December is one of my favourite months due to the fact that Christmas is celebrated. I particularly love Christmas, but not necessarily for the religious aspect. From the materialistic point of view, I love the aesthetics of decorations, the lighting and music even in the streets. But more specifically I love the sense of giving to loved ones; of thinking about what they need and what they would like to have (but perhaps they always feel guilty about focusing on themselves and pampering themselves). It also means having more free time because of school holidays and shutdown periods and getting to spend this time with your loved ones.
As a parent I find it particularly important to pass on these values of being sensitive towards others, of caring for others and focusing on important relationships. Sometimes it can be difficult to find the time to actually stop and take the time to have meaningful interactions. Thus I always try to keep in mind what the most important things are for my family, and how I can stick to my priorities. I believe that by focusing on others, not only on the people we know but also on others in our community, we give a more altruistic and less commercial feel to Christmas.

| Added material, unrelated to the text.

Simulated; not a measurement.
{"formula": "CaSO4", "space_group": "P6_222", "property": "infrared spectrum", "method": {"name": "r²SCAN, from the harmonic vibrations at Γ and the Born charges", "program": "dft", "known_error": "In our tests of r²SCAN on 200 measured infrared and Raman lines of 41 crystals, half of the frequencies were within 1.6% and nine in ten within 7%, soft ones worst, but no intensity was compared with a measurement."}, "notes": ["By symmetry, the optical modes are 3A1 + 8E2, seen in Raman spectra alone; 4A2, seen in infrared spectra alone; 9E1, seen in both Raman and infrared spectra; and 5B1 + 5B2, seen in neither.", "Only a few kinds of bond are examined in naming a mode's motion, so it may also stretch others.", "The lines are at their harmonic, transverse frequencies. Stability away from Γ wasn't calculated. Intensities are areas, averaged over directions and for a mole of the formula as it's written. A relative one has the largest as 100, and is null where symmetry forbids the line. Brackets give the direction of the field that is absorbed. Only the main shares of the kinetic energy are given.", "The remaining notes are on the crystal's structure and ground state.", "A real form can lie above another if it is made at high pressure or temperature. DFT can also misrank two forms, as r²SCAN puts rutile above anatase, and hcp Co above bcc.", "The gap in r²SCAN is typically 20 to 30% too narrow, by our tests."], "structure": {"cell": {"a": 6.987, "c": 6.28}, "sites": [["Ca", "3c", 0.5, 0, 0], ["S", "3d", 0.5, 0, 0.5], ["O", "12k", 0.1363, 0.4472, 0.3082]], "relaxed_in": "r²SCAN", "starting_structure": "a measured one from the Crystallography Open Database"}, "values": {"infrared_active_lines": 13, "strongest_line_cm-1": 1102, "its_intensity_km_per_mol": 1391, "total_intensity_km_per_mol": 3536, "highest_polar_longitudinal_frequency_cm-1": 1231, "lines": [{"frequency_cm-1": 42, "symmetry": "B1", "relative_intensity": null, "raman_active": false, "kinetic_energy": "O 56%, S 29%", "motion": "shifts SO₄ groups"}, {"frequency_cm-1": 115, "symmetry": "A2 (∥ c)", "relative_intensity": 0, "raman_active": false, "kinetic_energy": "O 100%", "motion": "turns SO₄ groups"}, {"frequency_cm-1": 123, "symmetry": "E1 (⊥ c)", "relative_intensity": 0, "raman_active": true, "kinetic_energy": "O 49%, Ca 29%, S 22%"}, {"frequency_cm-1": 123, "symmetry": "B2", "relative_intensity": null, "raman_active": false, "kinetic_energy": "O 67%, Ca 19%"}, {"frequency_cm-1": 130, "symmetry": "B1", "relative_intensity": null, "raman_active": false, "kinetic_energy": "O 55%, Ca 43%"}, {"frequency_cm-1": 142, "symmetry": "E2", "relative_intensity": null, "raman_active": true, "kinetic_energy": "Ca 44%, O 38%, S 18%"}, {"frequency_cm-1": 151, "symmetry": "E1 (⊥ c)", "relative_intensity": 0, "raman_active": true, "kinetic_energy": "O 98%", "motion": "turns SO₄ groups"}, {"frequency_cm-1": 169, "symmetry": "E1 (⊥ c)", "relative_intensity": 3, "raman_active": true, "kinetic_energy": "O 70%, Ca 21%"}, {"frequency_cm-1": 177, "symmetry": "E2", "relative_intensity": null, "raman_active": true, "kinetic_energy": "O 89%", "motion": "turns SO₄ groups"}, {"frequency_cm-1": 197, "symmetry": "B2", "relative_intensity": null, "raman_active": false, "kinetic_energy": "O 67%, Ca 20%"}, {"frequency_cm-1": 208, "symmetry": "A2 (∥ c)", "relative_intensity": 25, "raman_active": false, "kinetic_energy": "Ca 69%, O 26%"}, {"frequency_cm-1": 215, "symmetry": "E2", "relative_intensity": null, "raman_active": true, "kinetic_energy": "Ca 45%, O 43%"}, {"frequency_cm-1": 220, "symmetry": "B1", "relative_intensity": null, "raman_active": false, "kinetic_energy": "O 56%, Ca 42%"}, {"frequency_cm-1": 226, "symmetry": "E1 (⊥ c)", "relative_intensity": 2, "raman_active": true, "kinetic_energy": "Ca 59%, O 35%"}, {"frequency_cm-1": 256, "symmetry": "E1 (⊥ c)", "relative_intensity": 27, "raman_active": true, "kinetic_energy": "Ca 58%, O 34%"}, {"frequency_cm-1": 276, "symmetry": "B2", "relative_intensity": null, "raman_active": false, "kinetic_energy": "Ca 59%, O 31%"}, {"frequency_cm-1": 415, "symmetry": "E2", "relative_intensity": null, "raman_active": true, "kinetic_energy": "O 100%", "motion": "bends SO₄ groups"}, {"frequency_cm-1": 445, "symmetry": "A1", "relative_intensity": null, "raman_active": true, "kinetic_energy": "O 100%", "motion": "bends SO₄ groups"}, {"frequency_cm-1": 480, "symmetry": "A1", "relative_intensity": null, "raman_active": true, "kinetic_energy": "O 100%", "motion": "bends SO₄ groups"}, {"frequency_cm-1": 499, "symmetry": "E2", "relative_intensity": null, "raman_active": true, "kinetic_energy": "O 100%", "motion": "bends SO₄ groups"}, {"frequency_cm-1": 580, "symmetry": "E1 (⊥ c)", "relative_intensity": 7, "raman_active": true, "kinetic_energy": "O 77%, S 23%", "motion": "bends SO₄ groups"}, {"frequency_cm-1": 595, "symmetry": "B1", "relative_intensity": null, "raman_active": false, "kinetic_energy": "O 76%, S 24%", "motion": "bends SO₄ groups"}, {"frequency_cm-1": 609, "symmetry": "B2", "relative_intensity": null, "raman_active": false, "kinetic_energy": "O 80%, S 19%", "motion": "bends SO₄ groups"}, {"frequency_cm-1": 622, "symmetry": "E1 (⊥ c)", "relative_intensity": 0, "raman_active": true, "kinetic_energy": "O 77%, S 21%", "motion": "bends SO₄ groups"}, {"frequency_cm-1": 656, "symmetry": "A2 (∥ c)", "relative_intensity": 8, "raman_active": false, "kinetic_energy": "O 73%, S 26%", "motion": "bends SO₄ groups"}, {"frequency_cm-1": 666, "symmetry": "E2", "relative_intensity": null, "raman_active": true, "kinetic_energy": "O 74%, S 25%", "motion": "bends SO₄ groups"}, {"frequency_cm-1": 1012, "symmetry": "E2", "relative_intensity": null, "raman_active": true, "kinetic_energy": "O 100%", "motion": "stretches S–O symmetrically"}, {"frequency_cm-1": 1021, "symmetry": "A1", "relative_intensity": null, "raman_active": true, "kinetic_energy": "O 100%", "motion": "stretches S–O symmetrically"}, {"frequency_cm-1": 1098, "symmetry": "B1", "relative_intensity": null, "raman_active": false, "kinetic_energy": "O 57%, S 43%", "motion": "stretches S–O antisymmetrically"}, {"frequency_cm-1": 1102, "symmetry": "E1 (⊥ c)", "relative_intensity": 100, "raman_active": true, "kinetic_energy": "O 56%, S 44%", "motion": "stretches S–O antisymmetrically"}, {"frequency_cm-1": 1136, "symmetry": "A2 (∥ c)", "relative_intensity": 65, "raman_active": false, "kinetic_energy": "O 55%, S 45%", "motion": "stretches S–O antisymmetrically"}, {"frequency_cm-1": 1147, "symmetry": "E1 (⊥ c)", "relative_intensity": 16, "raman_active": true, "kinetic_energy": "O 57%, S 43%", "motion": "stretches S–O antisymmetrically"}, {"frequency_cm-1": 1157, "symmetry": "B2", "relative_intensity": null, "raman_active": false, "kinetic_energy": "O 55%, S 44%", "motion": "stretches S–O antisymmetrically"}, {"frequency_cm-1": 1173, "symmetry": "E2", "relative_intensity": null, "raman_active": true, "kinetic_energy": "O 56%, S 43%", "motion": "stretches S–O antisymmetrically"}]}, "ground_state": {"method": "r²SCAN", "program": "dft", "energy_above_hull_meV_per_atom": 13, "magnetic_order": "none"}, "notes_on_the_results": {"notes": ["The Born charges, as means over directions and each element's atoms, are 2.51 for Ca, 3.46 for S and −1.49 for O. A line's dipole needn't follow from the mean Born charges, since their principal values run from 1.89 to 2.93 for Ca and from −2.40 to −0.81 for O.", "The remaining notes are on the crystal's structure and ground state.", "The crystal lies 13 meV per atom above another structure of this formula, a measured one (COD 9017811) in space group Cmcm."]}, "run_times": {"this_property": ["r²SCAN DFPT Γ-point phonons, permittivity and Born charges with their ground state (18 atoms, 4×4×4 k-mesh, further k-points of its own for the field's response): 37 s on 16 vCPUs (AMD EPYC)."]}}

So what altruistic things can one do with a child during Christmas?
- Focus on experience rather than materialistic gifts.
Finding time for our loved ones and focusing solely on the quality time being spent together may be difficult. It is easy for children to view relatives and grandparents as a source of gifts and pocket-money. However, it would help foster a deeper connection if you could find the time with your child, even just you and your child, and meet with a relative and go for a walk or do something together. This type of activity helps strengthen the relationship and teaches children the value of communication and respect towards others who are present and support you in your daily life.

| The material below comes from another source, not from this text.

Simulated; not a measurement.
{"formula": "Sr6RhPd", "space_group": "C2/m", "property": "optical response and colour of a metal", "method": {"name": "r²SCAN+rVV10", "program": "dft", "known_error": "In our tests on 21 metals, its reflectance near 633 nm missed the measured one by 4 percentage points in the median, but by 19 to 28 in copper, TiN and AuAl₂, and in an earlier test by 38 in VN."}, "notes": ["The spectrum is that of independent particles, without local fields or spin–orbit coupling. The free electrons' damping isn't calculated, but taken as 0.1 eV. The transitions between bands are smeared by 0.1 eV, and their lifetimes, which would smooth peaks and dips, are left out.", "A reflectance is a flat surface's at normal incidence, and the colour is that of its mirror reflection in daylight. They and ε are means over polarisations. The film is free-standing and has that mean ε, and the sunlight is AM1.5G. The sphere is far smaller than the wavelength, and a value for a range is a mean over photon energy.", "Local fields would change ε most for light polarised perpendicular to its layers.", "The lowest plasmon is taken as the first energy at which ε₁ rises through zero with an ε₂ under 2, or under 5 if that zero is sharp. The strongest peak of energy loss can lie far higher."], "structure": {"cell": {"a": 7.41, "b": 12.726, "c": 7.406, "beta": 107.61}, "sites": [["Sr", "4i", 0.2479, 0, 0.7555], ["Sr", "8j", 0.2423, 0.1584, 0.2452], ["Rh", "2a", 0, 0, 0], ["Pd", "2d", 0, 0.5, 0.5]], "relaxed_in": "r²SCAN+rVV10", "starting_structure": "a calculated one from the Alexandria database"}, "values": {"unscreened_plasma_energy_of_free_electrons_eV": 2.45, "least_unscreened_plasma_energy_over_polarisations_eV": 2.21, "polarisation_of_plasmon_and_onset": "in the direction in which the crystal conducts best", "lowest_plasmon_eV": 5.49, "interband_onset_eV": null, "reflectance_percent": {"450 nm": 43, "550 nm": 58, "633 nm": 59, "650 nm": 58}, "permittivity_at_633_nm": {"ε1": -6.0, "ε2": 9.0}, "interband_ε2": {"0.5 eV": 53, "0.75 eV": 43, "1 eV": 27, "1.25 eV": 19, "1.5 eV": 14, "2 eV": 8.6, "3 eV": 4.7, "5 eV": 1.6}, "plasmonic_quality_−ε1/ε2_at_633_nm": 0.67, "colour_CIELAB": {"L*": 80, "a*": -2, "b*": 14, "C*": 15}, "sunlight_absorbed_by_an_opaque_piece_percent": 41, "daylight_through_a_10_nm_film_percent": 52, "width_of_hyperbolic_range_eV": 0.0, "absorption_of_a_small_sphere_in_water_um2_per_um3": {"400 to 700 nm": 44, "700 to 1350 nm": 8.3}, "mean_interband_ε2_from_800_to_2500_nm": 30}, "ground_state": {"method": "r²SCAN+rVV10", "program": "dft", "energy_above_hull_meV_per_atom": 20, "magnetic_order": "none"}, "notes_on_the_results": {"notes": ["The free electrons' plasma energy is 2.45 eV (2.8 at 53° from c, 2.3 along b and 2.2 at 36° from a). The plasmon is given for light polarised in the direction in which the crystal conducts best. With the transitions between bands, the lowest plasmon lies at 5.49 eV, where that polarisation's ε₁ rises through zero and ε₂, with the free electrons' part, is 1.3.", "Up to 8 eV, the mean ε₂ of the transitions between bands has a local peak of 2.0 at 7.0 eV. For light polarised in the direction in which the crystal conducts best, the ε₂ of the transitions between bands is already over 1 at 0.3 eV, the lowest energy that is looked at, so no onset is given. A clear window, in which it stays under 1 just above the plasmon, is looked for only where the plasmon lies under 5 eV.", "At 633 nm, depending on the polarisation, the reflectance runs from 54 to 62%, a contrast of 8 points.", "Between 0.5 and 5 eV, a small sphere of it in water absorbs with its most prominent peak at 4.31 eV, where its cross-section for each volume is 106 μm² per μm³ and ε is −1.7 + 2.7i for the polarisation that absorbs most. The sphere's plasmon needs ε₁ near −3.5 and a small ε₂.", "From 7.54 eV to 7.88 eV, ε₁ is negative for one polarisation and positive for another, and that is the widest of several such stretches. But to count as hyperbolic it has to be larger in size than ε₂ in both, and no such range is 0.05 eV wide. Within that stretch it comes nearest at 7.76 eV, where ε is −0.29 + 1.7i at 48° from a and 0.10 + 1.4i along b."]}, "run_times": {"this_property": ["r²SCAN+rVV10 single point with independent-particle optics (8 atoms, 192 k-points, 96-point k-mesh for the optics, 175 bands, k·p interpolation between the k-points): 43 s on 16 vCPUs (AMD EPYC)."]}}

- Write and give out positive messages to your loved ones.
This is similar to the above point, however for this activity you and your child need to really think about positive qualities that a person may have. This activity helps encouraging and empowering others through positive messages of appreciation. It helps by giving children the tools they need to become more emotionally aware, to have the verbal knowledge to say certain things and to be better able to communicate positively with others.

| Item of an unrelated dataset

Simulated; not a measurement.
{"formula": "Y6SbAs2S3", "space_group": "C2/m", "property": "orbital make-up of the electronic states", "method": {"name": "r²SCAN, with Löwdin's projections of the states", "program": "our DFT code", "known_error": "In our tests on 61 crystals, our DFT code and VASP agreed within 0.05 eV on a centre and 1 point on a share nine times in ten, but another choice of orbitals often changes a share by 10 to 60% of itself, and typically moves a centre by 0.1 eV, or by 0.3 for an early metal's d and 0.7 for a metal's p."}, "notes": ["Our DFT code projects the states on free atoms' orbitals, made orthogonal by Löwdin's method, and our own script averages over energy, so counts and shares are approximate.", "A shell's centre is the mean energy of the middle 80% of its filled states, over all its element's atoms, and its marks are the means around their 10% and 90% points. Its count includes its share of the bonds, so a formally empty shell has one too.", "Energies are from the Fermi level, and states are counted down to −17 eV. A shell may have gaps between its marks, so its centre is a mean and needn't be a level. Weight in a distant band can pull a mark far out, and the centre too.", "Densities of states are of both spins, and are converged to about 5%, except beside narrow peaks and in dips. Those at the Fermi level are averaged over about 0.1 eV, so beside a steep edge they take in its tail.", "The rest of the states lies in shells that aren't named, such as most elements' outer s, or in no orbital, as between the atoms. Most metals' empty p shells aren't projected on, so their neighbours' counts and shares take in part of that weight.", "The d shell of Y is wide enough to take in part of the neighbours' states, so its weight in the filled states and at the Fermi level can be too high.", "These states are calculated without spin–orbit coupling, which would split Sb 5p."], "values": {"filled_shells": {"Y 4d": {"electrons_per_atom": 2.1, "centre_eV": null, "lower_mark_eV": null, "upper_mark_eV": -0.5}, "Sb 5s": {"electrons_per_atom": 1.4, "centre_eV": -9.95, "lower_mark_eV": -10.2, "upper_mark_eV": -8.9}, "Sb 5p": {"electrons_per_atom": 3.9, "centre_eV": -2.91, "lower_mark_eV": -4.5, "upper_mark_eV": -1.9}, "As 4s": {"electrons_per_atom": 1.5, "centre_eV": -11.41, "lower_mark_eV": -11.7, "upper_mark_eV": -11.0}, "As 4p": {"electrons_per_atom": 3.9, "centre_eV": -3.29, "lower_mark_eV": -4.5, "upper_mark_eV": -2.4}, "S 3p": {"electrons_per_atom": 4.7, "centre_eV": -5.3, "lower_mark_eV": -6.1, "upper_mark_eV": -4.0}}, "states_at_the_fermi_level_per_eV_per_atom": 0.33, "mean_states_per_eV_per_atom_in_ranges_from_the_fermi_level": {"−1.5 to 0 eV": 0.17, "−0.3 to 0 eV": 0.29, "0 to 0.3 eV": 0.33, "0 to 1.5 eV": 0.52}, "shares_at_the_fermi_level_percent": {"Y 4d": 81, "S 3p": 5, "As 4p": 4, "Sb 5p": 3, "the rest": 7}, "states_at_the_fermi_level_per_eV_per_atom_of_its_element": {"Y 4d": 0.53, "Sb 5s": 0.004, "Sb 5p": 0.13, "As 4s": 0.003, "As 4p": 0.079, "S 3p": 0.062}}, "structure": {"cell": {"a": 17.694, "b": 4.07, "c": 8.128, "beta": 102.88}, "sites": [["Y", "4i", 0.1673, 0, 0.5826], ["Y", "4i", 0.1727, 0, 0.0891], ["Y", "4i", 0.4994, 0, 0.732], ["Sb", "2a", 0, 0, 0], ["As", "4i", 0.3327, 0, 0.6658], ["S", "2c", 0, 0, 0.5], ["S", "4i", 0.3344, 0, 0.1674]], "relaxed_in": "r²SCAN", "starting_structure": "a calculated one from the Alexandria database"}, "ground_state": {"method": "r²SCAN", "program": "our DFT code", "energy_above_hull_meV_per_atom": 31, "magnetic_order": "none"}, "notes_on_the_results": {"notes": ["Part of Y 4d lies far down, among the s bands, which pull its lower mark down to −10.0 eV, and can pull its centre too, which comes out at −3.74 eV, so neither is given as a value.", "Within 1.5 eV of the Fermi level the density of states, per eV and atom and averaged over about 0.1 eV, is highest (0.74) at +1.45 eV. Within 1.5 eV of the Fermi level it is lowest (0.063) at −1.40 eV."]}, "run_times": {"this_property": ["Our DFT code, r²SCAN single point with density of states (12 atoms, 405 k-points, 2,601-point k-mesh for the density of states): 91 s on 16 vCPUs (AMD EPYC)."]}}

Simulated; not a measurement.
{"formula": "SrPd4Zn2Al", "space_group": "R-3m", "property": "optical response and colour of a metal", "method": {"name": "r²SCAN", "program": "dft", "known_error": "In our tests on 21 metals, its reflectance near 633 nm missed the measured one by 4 percentage points in the median, but by 19 to 28 in copper, TiN and AuAl₂, and in an earlier test by 38 in VN."}, "notes": ["The spectrum is that of independent particles, without local fields or spin–orbit coupling. The free electrons' damping isn't calculated, but taken as 0.1 eV. The transitions between bands are smeared by 0.1 eV, and their lifetimes, which would smooth peaks and dips, are left out.", "A reflectance is a flat surface's at normal incidence, and the colour is that of its mirror reflection in daylight. They and ε are means over polarisations. The film is free-standing and has that mean ε, and the sunlight is AM1.5G. The sphere is far smaller than the wavelength, and a value for a range is a mean over photon energy.", "The lowest plasmon is taken as the first energy at which ε₁ rises through zero with an ε₂ under 2, or under 5 if that zero is sharp. The strongest peak of energy loss can lie far higher. Over 8 eV ε₁ often grazes zero, so the plasmon can be many eV wide, and another zero could have counted. Its energy hasn't been tested against measurement."], "values": {"unscreened_plasma_energy_of_free_electrons_eV": 5.49, "least_unscreened_plasma_energy_over_polarisations_eV": 3.98, "polarisation_of_plasmon_and_onset": "across c", "lowest_plasmon_eV": 10.76, "interband_onset_eV": null, "reflectance_percent": {"450 nm": 48, "550 nm": 58, "633 nm": 66, "650 nm": 67}, "permittivity_at_633_nm": {"ε1": -7.4, "ε2": 11}, "interband_ε2": {"0.5 eV": 59, "0.75 eV": 39, "1 eV": 37, "1.25 eV": 16, "1.5 eV": 12, "2 eV": 10, "3 eV": 6.9, "5 eV": 4.4}, "plasmonic_quality_−ε1/ε2_at_633_nm": 0.69, "colour_CIELAB": {"L*": 81, "a*": 2, "b*": 10, "C*": 10}, "sunlight_absorbed_by_an_opaque_piece_percent": 32, "daylight_through_a_10_nm_film_percent": 40, "width_of_hyperbolic_range_eV": 0.0, "absorption_of_a_small_sphere_in_water_um2_per_um3": {"400 to 700 nm": 31, "700 to 1350 nm": 4.3}, "mean_interband_ε2_from_800_to_2500_nm": 31}, "structure": {"cell": {"a": 4.305, "c": 26.554}, "sites": [["Sr", "3a", 0, 0, 0], ["Pd", "6c", 0, 0, 0.1343], ["Pd", "6c", 0, 0, 0.409], ["Zn", "6c", 0, 0, 0.2366], ["Al", "3b", 0, 0, 0.5]], "relaxed_in": "r²SCAN", "starting_structure": "a calculated one from the Alexandria database"}, "ground_state": {"method": "r²SCAN", "program": "dft", "energy_above_hull_meV_per_atom": 91, "magnetic_order": "none"}, "notes_on_the_results": {"notes": ["The free electrons' plasma energy is 5.49 eV (6.1 across c and 4.0 along c). The plasmon is given for light polarised across c, where the crystal conducts best. That polarisation's ε₁ first rises through zero at 4.13 eV, but with an ε₂ of 5.2 that is too damped to count as a plasmon. The lowest zero that is sharp, or has little loss, is the plasmon at 10.76 eV.", "For light polarised across c, the ε₂ of the transitions between bands is already over 1 at 0.3 eV, the lowest energy that is looked at, so no onset is given. A clear window, in which it stays under 1 just above the plasmon, is looked for only where the plasmon lies under 5 eV.", "At 633 nm, by axis, ε is −9.4 + 7.2i across c and −3.5 + 18i along c. Depending on the polarisation, it reflects 71% across c and 56% along c, a contrast of 15 points.", "The absorption of a small sphere of it in water has no strong, clear peak between 0.5 and 5 eV, but rises to 87 μm² per μm³ by 5 eV. The sphere's plasmon needs ε₁ near −3.5 and a small ε₂.", "From 4.94 eV to 6.22 eV, ε₁ is negative for one polarisation and positive for another, and that is the widest of several such stretches. But to count as hyperbolic it has to be larger in size than ε₂ in both, and no such range is 0.05 eV wide. Within that stretch it comes nearest at 5.68 eV, where ε is −0.73 + 3.1i across c and 0.72 + 3.9i along c."]}, "run_times": {"this_property": ["r²SCAN single point with independent-particle optics (8 atoms, 400 k-points, 124 bands, k·p interpolation between the k-points): 70 s on 4 vCPUs (AMD EPYC)."]}}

- Exchange or give toys or books with your friends.
Children have an abundance of material things. Every year they receive items which may not be necessarily useful, and at times children simply ignore things in exchange for a preferred activity or toy. This could be a wonderful opportunity for children to be more aware of the power they have of making their friends happy by giving them something that belongs to them without expecting anything in return. It also enriches their friendship and gets them to think about the things that they really need in life and what they can do without.
- Visit the elderly and take home-baked goodies with you.
The elderly can be quite easily forgotten unfortunately and during the Christmas period they may feel lonely and think about all the important people they have lost in their life. Visiting an elderly person; related or not, individual or in a residential setting, is a nice gesture. It helps children understand that everyone is important in the community and that people can look out for each other. It also gives your children more pride and satisfaction if they could take some time beforehand to bake or cook some biscuits or cookies to gift to the elderly when they pay them a visit.
- Donate to groups or projects in the community.
A number of projects or community support services do a lot of good work by helping out people in need and it would be helpful to support these initiatives, especially during this period. This helps children appreciate their life and become more empowered to take action in the face of social injustice by contributing to a cause.